The great Scottish crime novelist, Ian Rankin, is donating a large portion of his literary archive, which includes letters to and from the likes of  J.K. Rowling, Iain Banks and Ruth Rendell, to the National Library of Scotland. The collection comes in the form of over 50 boxes of documents, complete with original manuscripts of his own novels, featuring handwritten annotations. The collection even includes the original manuscript for his first Rebus novel Knots and Crosses, which Rankin wrote at a library.

As The Bookseller reports, the documents range as far back as early as 1972 and include correspondence from authors such as Val McDermid and Jilly Cooper, as well notable figures from the worlds of politics and culture. As a former student of the University of Edinburgh, Rankin said: “I remember that in my first week as a postgraduate student we were given a tour of the National Library of Scotland, including access to the basement levels. Those vaulted underground corridors would reappear in the climactic scenes of my first Rebus novel.

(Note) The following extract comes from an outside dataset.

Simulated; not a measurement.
{"formula": "CaGaTeO5", "space_group": "C2/c", "property": "orbital make-up of the electronic states", "method": {"name": "r²SCAN, with Löwdin's projections of the states", "program": "our DFT code", "known_error": "In our tests on 61 crystals, our DFT code and VASP agreed within 0.05 eV on a centre and 1 point on a share nine times in ten, but another choice of orbitals often changes a share by 10 to 60% of itself, and typically moves a centre by 0.1 eV, or by 0.3 for an early metal's d and 0.7 for a metal's p."}, "notes": ["Our DFT code projects the states on free atoms' orbitals, made orthogonal by Löwdin's method, and our own script averages over energy, so counts and shares are approximate.", "A shell's centre is the mean energy of the middle 80% of its filled states, over all its element's atoms, and its marks are the means around their 10% and 90% points. Its count includes its share of the bonds, so a formally empty shell has one too.", "What a shell has below the lowest energy that is counted, as in the 2s bands of N, O and F, is left out, so its count can be short.", "Energies are from the Fermi level, and states are counted down to −12 eV, or −17 for Ga 4s and Te 5s. A shell may have gaps between its marks, so its centre is a mean and needn't be a level. Weight in a distant band can pull a mark far out, and the centre too.", "Densities of states are of both spins, and are converged to about 5%, except beside narrow peaks and in dips. Those at the Fermi level are averaged over about 0.1 eV, so beside a steep edge they take in its tail.", "The rest of the states lies in shells that aren't named, such as most elements' outer s, or in no orbital, as between the atoms. Most metals' empty p shells aren't projected on, so their neighbours' counts and shares take in part of that weight.", "The empty d shell of Ca is projected on for the shares, and not for the counts.", "The d shell of Ca is wide enough to take in part of the neighbours' states, so its weight at the Fermi level can be too high.", "These states are calculated without spin–orbit coupling, which would split Te 5p."], "caution": "The crystal's structure or ground state is in some doubt; see the notes after the results.", "values": {"filled_shells": {"Ga 4s": {"electrons_per_atom": 0.5, "centre_eV": -7.94, "lower_mark_eV": -10.2, "upper_mark_eV": -5.0}, "Ga 4p": {"electrons_per_atom": 0.8, "centre_eV": -5.81, "lower_mark_eV": -7.7, "upper_mark_eV": -3.9}, "Te 5s": {"electrons_per_atom": 1.2, "centre_eV": -9.93, "lower_mark_eV": -13.7, "upper_mark_eV": -0.3}, "Te 5p": {"electrons_per_atom": 1.4, "centre_eV": -7.61, "lower_mark_eV": -9.1, "upper_mark_eV": -5.6}, "O 2p": {"electrons_per_atom": 5.0, "centre_eV": -4.76, "lower_mark_eV": -7.7, "upper_mark_eV": -3.4}}, "states_at_the_fermi_level_per_eV_per_atom": 0.11, "mean_states_per_eV_per_atom_in_ranges_from_the_fermi_level": {"−1.5 to 0 eV": 0.083, "−0.3 to 0 eV": 0.2, "0 to 0.3 eV": 0.11, "0 to 1.5 eV": 0.083}, "shares_at_the_fermi_level_percent": {"O 2p": 54, "Te 5s": 29, "Te 5p": 4, "Ga 4p": 3, "Ca 3d": 1, "Ga 4s": 1, "the rest": 8}, "states_at_the_fermi_level_per_eV_per_atom_of_its_element": {"Ca 3d": 0.013, "Ga 4s": 0.006, "Ga 4p": 0.026, "Te 5s": 0.25, "Te 5p": 0.031, "O 2p": 0.094}}, "structure": {"cell": {"a": 6.834, "b": 9.178, "c": 7.538, "beta": 114.71}, "sites": [["Ca", "4e", 0, 0.3336, 0.25], ["Ga", "4e", 0, 0.6843, 0.25], ["Te", "4a", 0, 0, 0], ["O", "4e", 0, 0.0746, 0.25], ["O", "8f", 0.1117, 0.2051, 0.61], ["O", "8f", 0.1857, 0.4485, 0.9227]], "relaxed_in": "r²SCAN", "starting_structure": "a calculated one from the Alexandria database"}, "ground_state": {"method": "r²SCAN", "program": "our DFT code", "energy_above_hull_meV_per_atom": 136, "magnetic_order": "none"}, "notes_on_the_results": {"notes": ["Within 1.5 eV of the Fermi level the density of states, per eV and atom and averaged over about 0.1 eV, is highest (0.25) at −0.25 eV. It stays above half of that from −0.47 to −0.08 eV. Unaveraged, it is under 0.002, as in a gap or a very light band, from about −2.88 to −1.38 eV.", "The remaining notes are on the crystal's structure and ground state.", "By the formula's charges, its Te has a partly filled s shell, so in the real crystal those ions may split into two valences and open a gap. In our tests BaBiO₃, SrBiO₃ and BiO₂ were metals with one Bi site, but had gaps in lower forms with two."]}, "run_times": {"this_property": ["Our DFT code, r²SCAN single point with density of states, 2 runs (16 atoms, 245 k-points, 1,690-point k-mesh for the density of states): 32 to 39 s each on 16 vCPUs (AMD EPYC).", "Of these, the runs added for the analysis of the shells (methods run: r²SCAN) used 8.5 vCPU-minutes.", "Of these, the runs added for the analysis of the Fermi level (methods run: r²SCAN) used 10 vCPU-minutes.", "A calculation may also rest on runs that weren't added for it."]}}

“The library has seemed like a friend ever since, so it seems fitting, as well as a thrill and an honour, that my archive should find a permanent home there.”

The library is now looking for curators to go through and catalogue the vast horde of documents, which takes up a whopping 21ft in shelf space. Dr John Scally, national librarian, said:

“Rankin is a well-known face to us here at the National Library. We knew him when he was researching Muriel Spark as part of his PhD, and we knew him when he penned his first novels here in our very reading rooms. Little did we know then just how successful he was to become, and that in time, his archive would be as gratefully received as Spark’s. It will be preserved into perpetuity alongside other Scottish literary giants.

“Rankin’s main protagonist, John Rebus, has walked George IV Bridge many times, and frequently visited this very Library while researching cases. We are honoured to be a character in the Rebus novels alongside the city of Edinburgh, and we feel this is the rightful home for Ian’s archive. Because of his generosity, readers will be able to gain insight into the creative process of this wonderful writer.”